Sustaining scenarios: researcher-practitioner reflections on extending research beyond project boundaries
摘要
We evaluate the results of a food system scenarios workshop in Flint, Michigan designed to co-create actionable pathways toward desirable futures in the medium-term (20 years), alongside analysis from practitioners one year post workshop. The goal of the scenario planning process is to support the translation and usability of research findings beyond project boundaries through the engagement of diverse voices and perspectives, combining research with lived experience to outline steps towards preferred futures. However, for research to create meaningful change, community partners need the ability to revisit data to adapt to community needs, and researchers need to understand the effects of scenario planning. Bridging research and action is essential to sustainable solutions, yet few examples exist documenting research effects beyond the duration of the project or with analysis from community partners.
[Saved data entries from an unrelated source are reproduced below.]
CaCd2P2 (space group P-3m1) by BEEF-vdW => magnetic moment per atom 0.00 μ_B/atom
Be3SiO5 (space group P21) by r2SCAN => magnetic moment per atom 0.00 μ_B/atom
LiCa2SiN3 (space group C2/m) by HSE06 => magnetic moment per atom 0.00 μ_B/atom
Cs2Co3F12 (space group C2/m) by r2SCAN+U (remark: the magnetic order is undecided) => magnetic moment per atom 0.06 μ_B/atom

DFT results

- LiMg2O2 (R-3m): r2SCAN+rVV10 magnetic moment per atom 0.0 μB per atom
- magnesium thallium antimonide (MgTlSb) (P-62m): r²SCAN density ρ 6.82 g/cm3, signed distance to the hull of all other phases (positive above) 123 meV per atom, cohesion energy 2.31 eV/atom, density of states at the Fermi level 0.27 per eV per atom
- Na6HSe2F (Fm-3m): HSE calculated min. direct gap 4.39 eV
- AlTe<sub>6</sub>I<sub>3</sub> (R-3c): r2SCAN+D4 heat of formation -0.2 eV/atom
- GaGeTe (R-3m): GGA-PBEsol magnetic moment per atom 0.0 μB per atom
- NaPF6 (R-3): r2SCAN, of the electrons alone, at long wavelengths refr. index 1.364, birefringence magnitude 0.007
- BaH<sub>5</sub>SB (Cm): r2SCAN+rVV10 heat of formation -0.7 eV/atom
- sodium zinc phosphide (NaZnP) (P6<sub>3</sub>/mmc): r2SCAN+rVV10 heat of formation -0.5 eV/atom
Crystal & Case & Method & Remark & Ionisation energy [eV] \\
\hline
B$_2$CSe & sheet & revPBE & doubtful & 3.24 \\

First-principles data

| Compound | Symmetry | Case | Theory | Result |
|---|---|---|---|---|
| Ni3Ag3Bi2 | Pm | - | DFT (PBEsol) | density of states within about 0.2 eV of the Fermi level 0.556 states/eV per atom |
| HfN$_{3}$TiZr | C2, monoclinic | - | MACE-MPA-0 (machine-learned potential) | volume 11.3 Å³/atom |
| lead(II) chloride (PbCl$_{2}$) | - | two-dimensional structure, +0.5% uniaxial strain along the shortest lattice vector | DFT (PBEsol) | theoretical band gap 2.95 eV |
| RhRu | Pm$\bar{3}$m, cubic | - | SevenNet-0 (machine-learned potential) | formation energy 0.13 eV/atom |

DFT results

Task: estimate the LAK result for Al3Zn2NiY3 [P-62m, hexagonal] (+2% [0001] uniaxial strain, lateral dimensions fixed).
Answer: average DOS within approximately ±0.2 eV of the Fermi level 0.594 states/eV per atom

Q: What does LDA give for ZnRhMg5 [P4/mmm, tetragonal]?
A: The average DOS within approximately ±0.2 eV of the Fermi level is 0.414 states/eV per atom.

Task: estimate the PBEsol+DMFT result for SiCoGe [Pnma, orthorhombic] (+2% [010] uniaxial strain, lateral dimensions fixed).
Answer: largest long-lived d-shell local moment in the paramagnetic state 0.150 μ_B, max. d-shell μ_inst 1.345 μ_B and mass enhancement m*/m 1.278

Q: What does MACE-MPA-0 (machine-learned potential) give for Ni4LiSb2 [R-3m, rhombohedral]?
A: The cell volume per atom is 16 Å3/atom.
Simulation summary

Crystal & Space group & Functional & Remark & Result & experiment \\
\hline
Cu & - & WC & doubtful & bulk modulus 179 GPa & bulk modulus 142 GPa (fcc) \\
Mo1 S7 Sn3 Te1 & R3m, No. 160 & r²SCAN & - & density of states within about 0.4 eV of the Fermi level 0.467 states/eV per atom & - \\
Ge1 O4 Sn1 & Cmmm, No. 65 & PBEsol & - & volume 11 Å³/atom & - \\
Co4 Nb1 W1 & F$\bar{4}$3m, No. 216 & PBE & - & net magnetic moment 0.1 μB/atom & - \\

- a-ZrO2 covered by largely disordered NbTl, interfacial oxygen 4.5 nm⁻²: r²SCAN (remark: a learned potential made the glass; this method failed its lab check) gate electrode EWF 4.082 eV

Computed values

compound  system  theory  remark  ¹⁷O quadrupole coupling constant (C_Q) [MHz]
amorphous-phase InGaZnO₄  O atom (bonded to 2 Ga and 1 Zn; 2.85 Å from the defect) at interstitial H (charge +1; as a hydroxyl; nearest metals In at 2.4 Å, Zn at 2.5 Å, Zn at 2.6 Å, In at 2.6 Å and Ga at 2.7 Å)  LAK on r²SCAN geometries  such values missed their lab check; a learned potential made the glass  4.93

Formula, Space group, Case, Theory, Remark, Result
MoSi₂, "I4/mmm, tetragonal", Ti_Si defect, RPBE, not checked against measurements, "formation energy relative to the most stable Ti site in the extreme Mo-rich limit, where a native defect has zero formation energy 0.00 eV; formation energy relative to the most stable Ti site in the extreme Si-rich limit, where a native defect has zero formation energy 5.19 eV; formation energy relative to the most stable Ti site, at the midpoint of the chemical potential range 1.18 eV"
NiAl, "Pm-3m, cubic", Ti_Al defect, PBEsol, not checked against measurements, "formation energy relative to the most stable Ti site in the extreme Ni-rich limit, where a native defect has zero formation energy 0.00 eV; formation energy relative to the most stable Ti site in the extreme Al-rich limit, where a native defect has zero formation energy 0.00 eV; formation energy relative to the most stable Ti site, at the midpoint of the chemical potential range 0.00 eV"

Our research results—the initial scenarios and qualitative data on how community leaders engage with the scenarios one year later—illustrate how scenario workshops facilitate the broader structural changes required for partnership support. We identify two direct effects (outcomes) of our scenarios workshops: enhanced capacity and expanded networks. Cascading effects (impacts) occur beyond the project boundaries, yet are essential to document and evaluate. For researchers working with futures-oriented, community-engaged research, we call for pluralizing how impacts and outcomes are understood and emphasize that they need to be evaluated from the perspective of community partners and in local context. While we illustrate results from food systems research, the long-term evaluation of scenarios workshops can be applied to a range of sustainability topics.